At this point most companies would implement plans to build morale and drive engagement higher. But wouldn’t it be easier to find ways to keep already high morale high? Just as many of us put on a few pounds after entering marriage or a committed relationship, it’s a lot harder to lose the unwanted pounds than to than it is to not gain it in the first place. So what’s a company to do?

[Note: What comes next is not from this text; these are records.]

Computed values

We ran LDA on HfSe₂ (space group I4̄2d) and found that its V/N is 29.1 Å^3/atom.
We ran PET-MAD-S 1.6 (machine-learned potential) on SrNa6F8 (space group R-3) and found that its ΔEf is -3.13 eV/atom.
When As₆BiPRu₄ (space group Cm) is calculated with LAK (remark: doubtful: it includes the strain energy of another functional's geometry), the mixing enthalpy with respect to Pm Ru₂As₃P and Pm Ru₂As₃Bi is 14.62 meV per atom.
We ran r2SCAN+rVV10 on CaLaNi2As2 (space group P-3m1) and found that its V/N is 19.7 Å^3/atom.
We ran vdW-DF-cx on In4Al3P2Sb5 (space group R3m) (on the lattice of In4Al3As2Sb5) and found that its calculated Eg is 0.00 eV.
When P₂SeY₃ (space group Immm) is calculated with r²SCAN, the ΘD (elastic) is 410.5 K.
We ran PBEsol+D3(BJ) on ordered ZnS₀.₂Se₀.₈ (space group I4̄) and found that its hole conductivity effective mass (directional harmonic mean) is 0.241 m₀.
We ran PBEsol on Hg₂MgSSe₂ (space group P3m1) (remark: without LO-TO splitting) and found that its maximum zone-center phonon frequency (no LO-TO splitting) is 347 cm⁻¹.
We ran HSE12s+SOC on LiSn2I5 (space group C2) (+1% uniaxial strain along [100]) and found that its calculated minimum direct band gap is 1.746 eV.
We ran HSE06 on InO₄P (space group Cmmm) (+1.8% shear strain between [010] and [100]) and found that its nearest-neighbor distance averaged over all atoms is 1.762 Å, its minimum distance from P to its nearest neighbors is 1.624 Å and its longest center-to-vertex distance in the P coordination polyhedron is 1.816 Å.
When Pd4Zn2CdSn (space group P4/mmm) is calculated with r2SCAN+SOC, the V/N is 15.7 Å^3/atom.
We ran rVV10 on Hf₂Se₂Te₄Zr (space group P3m1) (+1.6% uniaxial strain along [11-20]) and found that its V/N is 29.8 Å^3/atom.
We ran HSE06 on GeSi₄Sn (space group Cm) and found that its unit-cell parameter a is 13.24 Å, its unit-cell parameter b is 3.996 Å, its cell parameter along the c axis is 5.670 Å, its volumetric mass density is 3.719 g cm⁻³, its nearest-neighbor distance averaged over all atoms is 2.395 Å and its mean separation ⟨d⟩ between tin and its 4 closest neighbors is 2.585 Å.
When Al₂InPSb₂ (space group P3m1) is calculated with PET-MAD-S 1.6 (machine-learned potential), the minimum optical phonon frequency ω_min at the Γ point (imaginary modes negative) is 39.42 cm⁻¹, the directionally averaged lattice thermal conductivity κL at room temperature is 13.29 W m⁻¹ K⁻¹, the κL (⊥ c, 300 K) is 15.29 W m⁻¹ K⁻¹, the κL along the c axis at room temperature is 9.297 W m⁻¹ K⁻¹ and the directionally averaged lattice thermal conductivity at room temperature without isotope scattering is 13.41 W m⁻¹ K⁻¹.
When IrNbW₂ (space group Ama2) is calculated with PBEsol, the ΘD (elastic) is 365.8 K.
We ran PET-OMat-S (machine-learned potential) on As₄BeGe₂Hg (space group I4̄2m) and found that its ΔEf is -0.04 eV/atom.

Classic literature in the field of Industrial/Organizational psychology (Dan Ilgen and John Wanous…look it up) talks about the importance of realistic job previews and enriching early career experiences in driving performance, satisfaction and retention of talent. It’s likely that your new employees had a view of your organization and their future experience that wasn’t entirely accurate. Their initial assignments may be too routine or not clearly linked to the organization’s success. Your organization culture may be one that values “paying dues” in the company before granting employees leeway in presenting ideas and leading projects. Or new employees may be surprised and stunned by how difficult it is to get work done in the organization. The point is that something is killing their engagement, and it takes less than 2 years, on average, to do that.
Put yourself in the shoes of your newest employees. What changes between the time they are hired and when their engagement starts to fall? What do they experience early on in their careers? Focus on the barriers to engagement, the elements of your workplace that gradually chip away at the enthusiasm and energy that new employees bring to your organization.
There is nothing wrong with putting plans in place to drive engagement higher. But don’t squander the gift of high employee engagement that your newest employees give to you. Consider putting plans in place to maintain the enthusiasm and engagement your newest employees already have.